Who is obliged to present the other side? Journalism, farming, and fact and fiction

by

Opinion

Owen RobertsIn universities in Ontario, the semester has ended and students are off to travel, work at a summer job or just recharge their batteries.

Experience has taught me as an instructor to not pack too much into the very end of the semester. Nerves are frayed and agendas are overwhelmed. That’s especially true in the winter semester, when senior students are preparing to graduate and picking up mandatory courses they’ve missed or avoided.

The “lighter back end” approach has worked over the years. I teach skill development in agricultural communications, and in my course success is based on how the students have advanced through the semester and embraced the skill they’re learning. There is no final exam, at least not this year. I measure their progress from a starting point to whatever end point they arrive at individually, rather than a common end point.

Using the bicycle analogy, they all need to know how to ride, but they all ride just a little differently.

And while we spend most of our class time learning journalism skills, we also make an effort to critique what professional journalists are up to — those in the mass media, those that the agri-food sector is trying to influence, to bring some balance and understanding to audiences about agriculture and its effect on health and the environment, among other matters.

Some gems always surface in this analysis. This semester, I was struck about a discussion regarding the media’s responsibility to put issues and even facts into perspective.

The example concerned new research that suggested shielding infants from peanuts might be setting them up for peanut allergies as children. It’s a highly charged study and it contradicts convention by a long shot.

One of my students was miffed that the journalist hadn’t added in the line that accompanies many research stories: that is, “more research is needed to show conclusive results.”

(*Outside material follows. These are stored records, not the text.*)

Calculated properties

Compound & Symmetry & Functional & Result \\
\hline
TiTaMn2 & P4/mmm & r2SCAN & absorptive part of the interband relative permittivity at 0.5 eV 28; absorptive part of the interband relative permittivity at 0.75 eV 24; absorptive part of the interband relative permittivity at 1 eV 10; absorptive part of the interband relative permittivity at 1.25 eV 12; absorptive part of the interband relative permittivity at 1.5 eV 17; absorptive part of the interband relative permittivity at 2 eV 26 \\
Ni$_{7}$GaGe$_{2}$ & No. 139 & r2SCAN & absorptive part of the interband relative permittivity at 3 eV 9.6; absorptive part of the interband relative permittivity at 5 eV 6.6 \\
La$_{5}$In$_{2}$Ga & No. 55 & r2SCAN & absorptive part of the interband relative permittivity at 3 eV 10; absorptive part of the interband relative permittivity at 5 eV 5.3 \\
SrInGe & Pnma & r2SCAN & absorptive part of the interband relative permittivity at 3 eV 19; absorptive part of the interband relative permittivity at 5 eV 5.0 \\
La$_{3}$In & No. 194 & r2SCAN & absorptive part of the interband relative permittivity at 0.5 eV 71; absorptive part of the interband relative permittivity at 0.75 eV 45; absorptive part of the interband relative permittivity at 1 eV 39; absorptive part of the interband relative permittivity at 1.25 eV 33; absorptive part of the interband relative permittivity at 1.5 eV 36; absorptive part of the interband relative permittivity at 2 eV 23 \\
BaSrGa & No. 107 & r2SCAN+rVV10 & absorptive part of the interband relative permittivity at 3 eV 5.7; absorptive part of the interband relative permittivity at 5 eV 3.2 \\
V8Ga & Fmmm & r2SCAN & absorptive part of the interband relative permittivity at 0.5 eV 106; absorptive part of the interband relative permittivity at 0.75 eV 69; absorptive part of the interband relative permittivity at 1 eV 50; absorptive part of the interband relative permittivity at 1.25 eV 40; absorptive part of the interband relative permittivity at 1.5 eV 33; absorptive part of the interband relative permittivity at 2 eV 24 \\
NbZnBa₂O₆ & #225 & r2SCAN & absorptive part of the interband relative permittivity at 0.5 eV 13; absorptive part of the interband relative permittivity at 0.75 eV 5.8; absorptive part of the interband relative permittivity at 1 eV 1.6; absorptive part of the interband relative permittivity at 1.25 eV 2.6; absorptive part of the interband relative permittivity at 1.5 eV 0.91; absorptive part of the interband relative permittivity at 2 eV 0.15 \\
TiNb$_{3}$In$_{2}$C$_{2}$ & No. 156 & r2SCAN & absorptive part of the interband relative permittivity at 0.5 eV 59; absorptive part of the interband relative permittivity at 0.75 eV 33; absorptive part of the interband relative permittivity at 1 eV 29; absorptive part of the interband relative permittivity at 1.25 eV 29; absorptive part of the interband relative permittivity at 1.5 eV 21; absorptive part of the interband relative permittivity at 2 eV 17 \\
Mo$_{3}$Rh$_{5}$ & No. 65 & r2SCAN & absorptive part of the interband relative permittivity at 3 eV 28; absorptive part of the interband relative permittivity at 5 eV 8.1 \\
SrRhBN & No. 129 & r2SCAN & absorptive part of the interband relative permittivity at 0.5 eV 6.8; absorptive part of the interband relative permittivity at 0.75 eV 12; absorptive part of the interband relative permittivity at 1 eV 12; absorptive part of the interband relative permittivity at 1.25 eV 7.2; absorptive part of the interband relative permittivity at 1.5 eV 7.6; absorptive part of the interband relative permittivity at 2 eV 8.2 \\
SrMg$_{4}$Cu$_{2}$ & No. 136 & r2SCAN & absorptive part of the interband relative permittivity at 0.5 eV 88; absorptive part of the interband relative permittivity at 0.75 eV 66; absorptive part of the interband relative permittivity at 1 eV 45; absorptive part of the interband relative permittivity at 1.25 eV 31; absorptive part of the interband relative permittivity at 1.5 eV 23; absorptive part of the interband relative permittivity at 2 eV 14 \\
PaHIBr & No. 160 & r2SCAN+rVV10 & absorptive part of the interband relative permittivity at 0.5 eV 9.2; absorptive part of the interband relative permittivity at 0.75 eV 8.3; absorptive part of the interband relative permittivity at 1 eV 14; absorptive part of the interband relative permittivity at 1.25 eV 6.2; absorptive part of the interband relative permittivity at 1.5 eV 1.7; absorptive part of the interband relative permittivity at 2 eV 1.1 \\
Y$_{2}$Pd$_{3}$CuGe$_{4}$ & No. 115 & r2SCAN & absorptive part of the interband relative permittivity at 0.5 eV 54; absorptive part of the interband relative permittivity at 0.75 eV 36; absorptive part of the interband relative permittivity at 1 eV 26; absorptive part of the interband relative permittivity at 1.25 eV 20; absorptive part of the interband relative permittivity at 1.5 eV 20; absorptive part of the interband relative permittivity at 2 eV 9.8 \\
La$_{2}$Pt$_{5}$Ga$_{3}$ & No. 72 & r2SCAN & absorptive part of the interband relative permittivity at 3 eV 12; absorptive part of the interband relative permittivity at 5 eV 7.8 \\
Sc4Pd3Ge & R-3m & r2SCAN & absorptive part of the interband relative permittivity at 3 eV 7.7; absorptive part of the interband relative permittivity at 5 eV 14 \\
SrMg$_{2}$GeSi & No. 107 & r2SCAN & absorptive part of the interband relative permittivity at 3 eV 15; absorptive part of the interband relative permittivity at 5 eV 6.8 \\
La$_{2}$NiCu$_{5}$ & No. 63 & r2SCAN & absorptive part of the interband relative permittivity at 3 eV 12; absorptive part of the interband relative permittivity at 5 eV 5.3 \\
FeNiAu & No. 44 & r2SCAN & absorptive part of the interband relative permittivity at 3 eV 12; absorptive part of the interband relative permittivity at 5 eV 6.9 \\
HfNi$_{2}$Si$_{2}$ & No. 139 & r2SCAN & absorptive part of the interband relative permittivity at 0.5 eV 43; absorptive part of the interband relative permittivity at 0.75 eV 24; absorptive part of the interband relative permittivity at 1 eV 16; absorptive part of the interband relative permittivity at 1.25 eV 14; absorptive part of the interband relative permittivity at 1.5 eV 11; absorptive part of the interband relative permittivity at 2 eV 13 \\
Ni$_{2}$PdZn$_{8}$ & No. 12 & r2SCAN & absorptive part of the interband relative permittivity at 3 eV 14; absorptive part of the interband relative permittivity at 5 eV 7.4 \\
ZrCuAu & No. 107 & r2SCAN & absorptive part of the interband relative permittivity at 0.5 eV 31; absorptive part of the interband relative permittivity at 0.75 eV 29; absorptive part of the interband relative permittivity at 1 eV 33; absorptive part of the interband relative permittivity at 1.25 eV 25; absorptive part of the interband relative permittivity at 1.5 eV 22; absorptive part of the interband relative permittivity at 2 eV 25 \\
Hf3Cu4Si4 & Immm & r2SCAN & absorptive part of the interband relative permittivity at 0.5 eV 57; absorptive part of the interband relative permittivity at 0.75 eV 24; absorptive part of the interband relative permittivity at 1 eV 20; absorptive part of the interband relative permittivity at 1.25 eV 18; absorptive part of the interband relative permittivity at 1.5 eV 18; absorptive part of the interband relative permittivity at 2 eV 19 \\
La3BiS2 & P-3m1 & r2SCAN+rVV10 & absorptive part of the interband relative permittivity at 0.5 eV 31; absorptive part of the interband relative permittivity at 0.75 eV 26; absorptive part of the interband relative permittivity at 1 eV 15; absorptive part of the interband relative permittivity at 1.25 eV 11; absorptive part of the interband relative permittivity at 1.5 eV 8.1; absorptive part of the interband relative permittivity at 2 eV 4.5 \\
La$_{2}$AgSn$_{3}$ & No. 69 & r2SCAN & absorptive part of the interband relative permittivity at 0.5 eV 28; absorptive part of the interband relative permittivity at 0.75 eV 27; absorptive part of the interband relative permittivity at 1 eV 27; absorptive part of the interband relative permittivity at 1.25 eV 27; absorptive part of the interband relative permittivity at 1.5 eV 27; absorptive part of the interband relative permittivity at 2 eV 19 \\
Y6Rh5Cu & Cmmm & r2SCAN & absorptive part of the interband relative permittivity at 3 eV 9.7; absorptive part of the interband relative permittivity at 5 eV 8.8 \\
Y$_{8}$CSe$_{4}$S$_{3}$ & No. 166 & r2SCAN & absorptive part of the interband relative permittivity at 3 eV 2.8; absorptive part of the interband relative permittivity at 5 eV 5.6 \\
BaAu2Bi2 & I4/mmm & r2SCAN+rVV10 & absorptive part of the interband relative permittivity at 0.5 eV 28; absorptive part of the interband relative permittivity at 0.75 eV 14; absorptive part of the interband relative permittivity at 1 eV 12; absorptive part of the interband relative permittivity at 1.25 eV 10; absorptive part of the interband relative permittivity at 1.5 eV 10; absorptive part of the interband relative permittivity at 2 eV 13 \\
La$_{3}$FeBi & No. 160 & r2SCAN+rVV10 & absorptive part of the interband relative permittivity at 3 eV 21; absorptive part of the interband relative permittivity at 5 eV 8.5 \\
BiNbNiSe$_{3}$ & No. 11 & r2SCAN & absorptive part of the interband relative permittivity at 3 eV 11; absorptive part of the interband relative permittivity at 5 eV 7.3 \\
BaLaAuSi$_{3}$ & No. 69 & r2SCAN & absorptive part of the interband relative permittivity at 3 eV 15; absorptive part of the interband relative permittivity at 5 eV 8.5 \\
SrMgGe & No. 189 & r2SCAN & absorptive part of the interband relative permittivity at 0.5 eV 2.2; absorptive part of the interband relative permittivity at 0.75 eV 1.9; absorptive part of the interband relative permittivity at 1 eV 2.3; absorptive part of the interband relative permittivity at 1.25 eV 4.3; absorptive part of the interband relative permittivity at 1.5 eV 15; absorptive part of the interband relative permittivity at 2 eV 33 \\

She thought it was irresponsible of the journalist to not add that sentence to the story, because the study might be taken as gospel by the public and worse, lead to allergic reactions by some children.

But what if the scientist didn’t say it?

Is it the journalist’s responsibility to insert it, anyway?

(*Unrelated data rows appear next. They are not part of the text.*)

{"formula": "2H-WS2 (P63/mmc) with Br on 2.08% of the S sites (7.7×10²⁰ cm⁻³)", "case": "bulk layered crystal, periodic array of neutral dopants, at the undoped r2SCAN+rVV10 lattice, no spin-orbit coupling", "xc": "TASK on r²SCAN+rVV10 geometries", "remark": "not checked against measurements; its carriers are neither clearly free nor bound; the conduction band edge is ill-defined", "shift on doping of the fourth-lowest level into which the conduction band edge splits (majority spin) [eV]": 0.043, "spectral weight of the fourth-lowest level into which the conduction band edge splits (majority spin) [%]": 11}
Calculated properties

Calculations on an In atom (bonded to 5 O; 3.47 Å from the defect) at interstitial H (charge -1; as H on metal; nearest metals Ga at 1.6 Å, Zn at 2.0 Å, Ga at 2.6 Å, Zn at 3.1 Å and In at 3.2 Å) in a-InGaZnO₄ at a low density of 5.53 g/cm³ with HSE06 on r²SCAN geometries (remark: such values missed their lab check, which had only other elements; a learned potential made the glass; usually not the lowest form at this charge) yield a ¹¹⁵In NQCC (C_Q) of -225 MHz.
Computed values

CeHf₇O₁₆ (P1), wavelength: 248, thickness: 2000, diameter: 80, bias: 5, gap: HSE06, bands: semilocal, electron mobility: 1 by a photodiode's simulation (drift-diffusion from r²SCAN and HSE06, with an input set by hand) (remark: with an input set by hand) → QE (λ = 248 nm) 100 %, saturation current density J_sat 118.5 A/cm²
Zn4SnTe5 (R-3m, #166) by HSE06 -> theoretical band-gap energy 0.00 eV
ordered Ti0.25Zr0.75S0.25Se1.75 (P3m1, #156), +3.6% (0001) biaxial strain by rVV10 -> ΔE vs. the undeformed cell 23.22 meV atom⁻¹, ⟨σ∥⟩ (tension positive) 3.977 GPa
Sn2BaCs2Te4 (C2/m, #12) by HSE06 -> ΔHf -1.02 eV per atom
Mn2Co4AlGe (R-3m) by PBEsol -> cell volume per atom 11.2 A^3/atom
BiInS3 (R3m), on the lattice of BiInSe3 by HISS+SOC -> electron band mass 0.38 mₑ
CaCu5-type Co5Y, shear strain of +2.25% between the [11-20] and [1-100] directions by PBEsol -> mean density of states in a window of roughly ±0.2 eV centred on EF 1.570 states/eV per atom, near-EF spin polarization -76.38 %, highest spin magnetic moment among all atomic sites 1.469 μ_B, ΔE vs. the undeformed cell 0.990 meV atom⁻¹, σ_shear 1.148 GPa [measured: unstrained Co5Y (P6/mmm): ordered moment 1.48 μB (for Co, 290 K, neutron powder diffraction)]
hcp Co (P63/mmc, #194) by MACE-MPA-0 (machine-learned potential) -> cell volume per atom 10.9 A^3/atom [measured: volume 11.07 Å³/atom (diffraction)]
Cu2CdSiSe4 (I-42m) by r2SCAN -> cell volume per atom 22.4 A^3/atom
ordered Ir2Te1.25S1.75 (P1, #1), +1.2% (001) biaxial strain by PBEsol -> ΔE vs. the undeformed cell 5.021 meV atom⁻¹, ⟨σ∥⟩ (tension positive) 3.655 GPa
ordered Sr0.5Ca0.5IrIn4 (Pmm2, #25) by PET-OMat-S (machine-learned potential) -> cell volume per atom 24.3 A^3/atom
SnCuAu2 (Fm-3m, #225) by r2SCAN -> volumetric mass density 13.46 g/cm^3, mean distance to the closest neighbouring atom 2.847 Å, cell length a 6.575 Å, mean Au-site bond distance (CN = 8) 2.847 Å
In2PbSe2Te2 (I-4m2, #119) by r2SCAN -> ΔHf -0.37 eV per atom
TaNi5 (P-62m) by r2SCAN -> mean density of states in a window of roughly ±0.2 eV centred on EF 0.761 states/eV per atom
NiGe (C2/m, #12) by SCAN (remark: doubtful: it includes the strain energy of another functional's geometry) -> ΔE relative to P213 -38.32 meV atom⁻¹
NbSn2Al3Ca3O14 (P321, #150) by r2SCAN0 -> theoretical direct band gap 5.974 eV
InScNa2Cl6 (R3, #146), under uniaxial strain of +0.75% in the [1-100] direction by HSE06 -> theoretical band-gap energy 3.67 eV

Journalism 101 teaches us journalists put issues in perspective, provide balance, be objective. That’s why you’ll often see someone else quoted – usually at the end of a story – who may represent the other side of an issue. The ag sector gets annoyed when that voice is an activist. But it’s a journalist’s job to cover both sides of an issue, not just the side who speaks loudest or gets out of the blocks the fastest.

The omission in the peanut story also opens up a discussion about media training. Critics think news sources are media trained to be puppets and utter the company line. And sure, there are instances when no matter how hard you try or how many ways you ask a question, you get the same pat answer. Very frustrating, not to mention insulting, to a well-intentioned journalist.

In the peanut allergy story, a trained media spokesperson – a scientist, in this case — could have been schooled by a media trainer to not overlook the opportunity to add their own perspective, before someone else does. That might include a line about the need for further studies.

Indeed, it’s a positive example of how media training could help the story be told better.

But anyone in agriculture who wants to get a point across shouldn’t wait or hope a journalist asks a question about it, then get angry if that doesn’t happen.

These days, with shrinking newsrooms, some journalists may not have the breadth of knowledge to be able to put complicated issues in perspective, whether it’s their job or not. News sources have an opportunity to help, and rather than criticize journalists, I say take the opportunity to assist.

Remember, you’re not just talking to journalists; you’re talking to their readers, listeners and viewers. Working with a journalist is a chance to build relationships and help agriculture be better understood by more people. Isn’t that worth the effort?